(Beginning of Given text)

How to fix academia?
I don't usually submit articles to Discussion, but this news upset me so much that I think there is a real need to talk about it.
http://www.nature.com/news/faked-peer-reviews-prompt-64-retractions-1.18202
A leading scientific publisher has retracted 64 articles in 10 journals, after an internal investigation discovered fabricated peer-review reports linked to the articles’ publication.
The cull comes after similar discoveries of ‘fake peer review’ by several other major publishers, including London-based BioMed Central, an arm of Springer, which began retracting 43 articles in March citing "reviews from fabricated reviewers". The practice can occur when researchers submitting a paper for publication suggest reviewers, but supply contact details for them that actually route requests for review back to the researchers themselves.
Types of Misconduct
We all know that academia is a tough place to be in. There is constant pressure to 'publish or perish', and people are given promotions and pay raises directly as a result of how many publications and grants they are awarded. I was awarded a PhD recently so the subject of scientific honesty is dear to my heart.
I'm of course aware of misconduct in the field of science. 'Softer' forms of misconduct include things like picking only results that are consistent with your hypothesis or repeating experiments until you get low p-values. This kind of thing sometimes might even happen non-deliberately and subconsciously, which is why it is important to disclose methods and data.
'Harder' forms of misconduct include making up data and fudging numbers in order to get published and cited. This is of course a very deliberate kind of fraud, but it is still easy to see how someone could be led to this kind of behaviour by virtue of the incredible pressures that exist. Here, the goal is not just academic advancement, but also obtaining recognition. The authors in this case are confident that even though their data is falsified, their reasoning (based, of course, on falsified data) is sound and correct and stands up to scrutiny.
What is the problem?
But the kind of misconduct being mentioned in the linked article is extremely upsetting to me, beyond the previous types of misconduct. It is a person or (more likely) a group of people knowing full well that their publication would not stand up to serious scientific scrutiny. Yet they commit the fraud anyway, guessing that no one will actually ever seriously scrutinize their work and it will take it at face value due to being present in a reputable journal. The most upsetting part is that they are probably right in this assessment.
Christie Aschwanden wrote a piece about this recently on FiveThirtyEight. She makes the argument that cases of scientific misconduct are still rare and not important in the grand scheme of things. I only partially agree with this. I agree that science is still mostly trustworthy, but I don't necessarily agree that scientific misconduct is too rare to be worth worrying about. It would be much more honest to say that we simply do not know the extent of scientific misconduct, because there is no comprehensive system in place to detect it. Surveys on this have indicated that as much as 1/3 of scientists admit to some form of questionable practices, with 2% admitting to downright fabrication or falsification of evidence. These figures could be widely off the mark. It is, unfortunately, easy to commit fraud without being detected.

(End of Given text)

Task directions:
Use the post on fixing academia to answer these questions.
1. How many articles did the leading scientific publisher retract, and in how many journals?
2. Which two "harder" forms of misconduct does the post name?
3. According to the surveys mentioned, what percentage of scientists admitted to downright fabrication or falsification of evidence?

(Beginning of Data)

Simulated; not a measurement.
{"formula": "Rb3AgZn2F9", "space_group": "P-3m1", "property": "relaxed structure and formation energy", "method": {"name": "r²SCAN", "program": "dft", "known_error": "On oxides and halides in our tests, it missed measured formation enthalpies by 0.07 eV per atom and volumes by 1% on average. Its competing phases and elements may have used any of our builds. Put on one zero, their energies agreed within 0.13 meV per atom in nine of ten, but about one magnetic run in fifty ended in another state."}, "notes": ["A learned potential took the relaxation's first steps, and DFT finished it. No distortion of lower symmetry was looked for, except any that an order of spins or orbitals brings, so the crystal may be unstable against one.", "The hull is built from a list of measured and predicted phases of these elements, in the same method. Most of those were relaxed by a learned potential and then loosely by DFT, which in a few left the potential's cell as it was.", "In our tests the cohesive energies of 22 transition metals missed by 0.4 eV per atom on average, and a compound carries its elements' errors in proportion.", "The states at the Fermi level are averaged over about 0.1 eV.", "A label such as Rb1 counts that element's sites, in the structure's order.", "The formation energy is relative to bcc Rb, fcc Ag, hcp Zn and F₂ molecules.", "Our list of phases has no other structure of this formula, so none was compared.", "Without a U, r²SCAN can turn an insulating oxide or halide with moments into a metal.", "r²SCAN can give a metal moments that are too large, or that the real one lacks, and can choose the wrong order."], "caution": "Some of these results are doubtful; see the notes after them.", "values": {"formation_energy_eV_per_atom": -2.549, "energy_above_hull_meV_per_atom": 18, "cohesive_energy_eV_per_atom": 3.61, "band_gap_eV": 0.0, "states_at_fermi_level_per_eV_per_atom": 0.17, "unenhanced_sommerfeld_coefficient_mJ_per_K2_per_mol_of_atoms": 0.4, "density_g_per_cm3": 5.01, "volume_Å3_per_atom": 14.72, "magnetic_order": "ferromagnetic", "kind_of_order_is_decided_in_this_method": false, "net_moment_μB_per_formula_unit": 1.0, "dimensions_of_bonding": 3, "is_polar": false, "nearest_neighbours_Å": {"Zn–F": 2.01, "Ag–F": 2.23, "Rb–F": 2.94}, "neighbours": {"Rb1": "12 F (6 at 2.94 and 6 at 2.96 Å) [RbF₁₂ cuboctahedron]", "Rb2": "12 F (6 at 2.96, 3 at 2.98 and 3 at 2.99 Å) [RbF₁₂ cuboctahedron]", "Ag": "6 F at 2.23 Å [AgF₆ octahedron]", "Zn": "6 F (3 at 2.01 and 3 at 2.05 Å) [ZnF₆ octahedron]", "F1": "2 Zn at 2.05 Å (180° apart) and 4 Rb (2 at 2.96 and 2 at 2.99 Å)", "F2": "1 Zn at 2.01 Å, 1 Ag at 2.23 Å (Zn–F–Ag 180°) and 4 Rb (1 at 2.94, 2 at 2.96 and 1 at 2.98 Å)"}, "shortest_distances_of_other_pairs_Å": {"Rb–Zn": 3.58, "Rb–Ag": 3.62}, "lowest_mixture_of_other_formulas": [{"formula": "RbZnF3", "space_group": "Pm-3m", "share_of_atoms": 0.667, "formation_energy_eV_per_atom": -2.817, "structure_is_by_analogy": true}, {"formula": "RbAgF3", "space_group": "I4/mcm", "share_of_atoms": 0.333, "formation_energy_eV_per_atom": -2.067, "structure_is_from": "the Materials Project"}], "energy_above_that_mixture_meV_per_atom": 18}, "structure": {"cell": {"a": 5.918, "c": 7.28}, "sites": [["Rb", "1a", 0, 0, 0], ["Rb", "2d", "1/3", "2/3", 0.3365], ["Ag", "1b", 0, 0, 0.5], ["Zn", "2d", "1/3", "2/3", 0.8442], ["F", "3e", 0.5, 0, 0], ["F", "6i", 0.1754, 0.8246, 0.6802]], "relaxed_in": "r²SCAN", "before_relaxation": {"source": "a calculated one from the Alexandria database", "space_group": "P-3m1", "cell": {"a": 6.036, "c": 7.424}, "sites": [["Rb", "1a", 0, 0, 0], ["Rb", "2d", "1/3", "2/3", 0.3368], ["Ag", "1b", 0, 0, 0.5], ["Zn", "2d", "1/3", "2/3", 0.8439], ["F", "3e", 0.5, 0, 0], ["F", "6i", 0.1754, 0.8246, 0.6801]]}}, "notes_on_the_results": {"notes": ["Through its 6 F, Ag shares corners with 6 Zn. Through its 6 F, Zn shares corners with 3 Ag and 3 Zn (Zn–F–Zn 180°). That count leaves out Rb.", "The magnetic order is undecided, since the lowest states are too close to rank with confidence.", "The Ag ions lie on a symmetry axis and, by a rough count from the net moment, may have their d level partly filled. Uniform strains that split it led to no clearly lower state, but no run started from a Jahn–Teller distortion that alternates from ion to ion. So r²SCAN could have missed a gap that needs such a distortion, or an order of the orbitals or charges.", "Its Fermi level lies about 0.3 eV below a gap of about 3.6 eV, with 1 hole between them for every 15 atoms."]}, "run_times": {"relaxation_and_ground_state": ["The learned potential PET-MAD, first guess at the structure, which DFT may not use (15 atoms): 15 s on 4 vCPUs (AMD EPYC).", "r²SCAN single point, 4 runs (15 atoms): from 18 s (144 k-points, light settings) to 29 s (144 k-points, spin-polarised, light settings) on 4 vCPUs (Intel Xeon), summing to 94 s.", "r²SCAN single point, 10 runs (spin-polarised): from 5 s (30 atoms, 72 k-points, light settings) to 67 s (60 atoms, 60 k-points, light settings) on 16 vCPUs, summing to 3.5 min.", "r²SCAN relaxation (15 atoms, 240 k-points, spin-polarised, 5 steps): 7 s on 16 vCPUs (AMD EPYC).", "r²SCAN single point with band energies, 4 runs (15 atoms, 486 k-points, spin-polarised): from 7 s (bands at 4 k-points) to 26 s (bands at 18 k-points) on 16 vCPUs, summing to 59 s.", "Together these used 81 vCPU-minutes."]}}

(End of Data)

Solution to the problem:
1. The publisher retracted 64 articles in 10 journals.
2. The post names making up data and fudging numbers in order to get published and cited.
3. The surveys indicated that 2% admitted to this.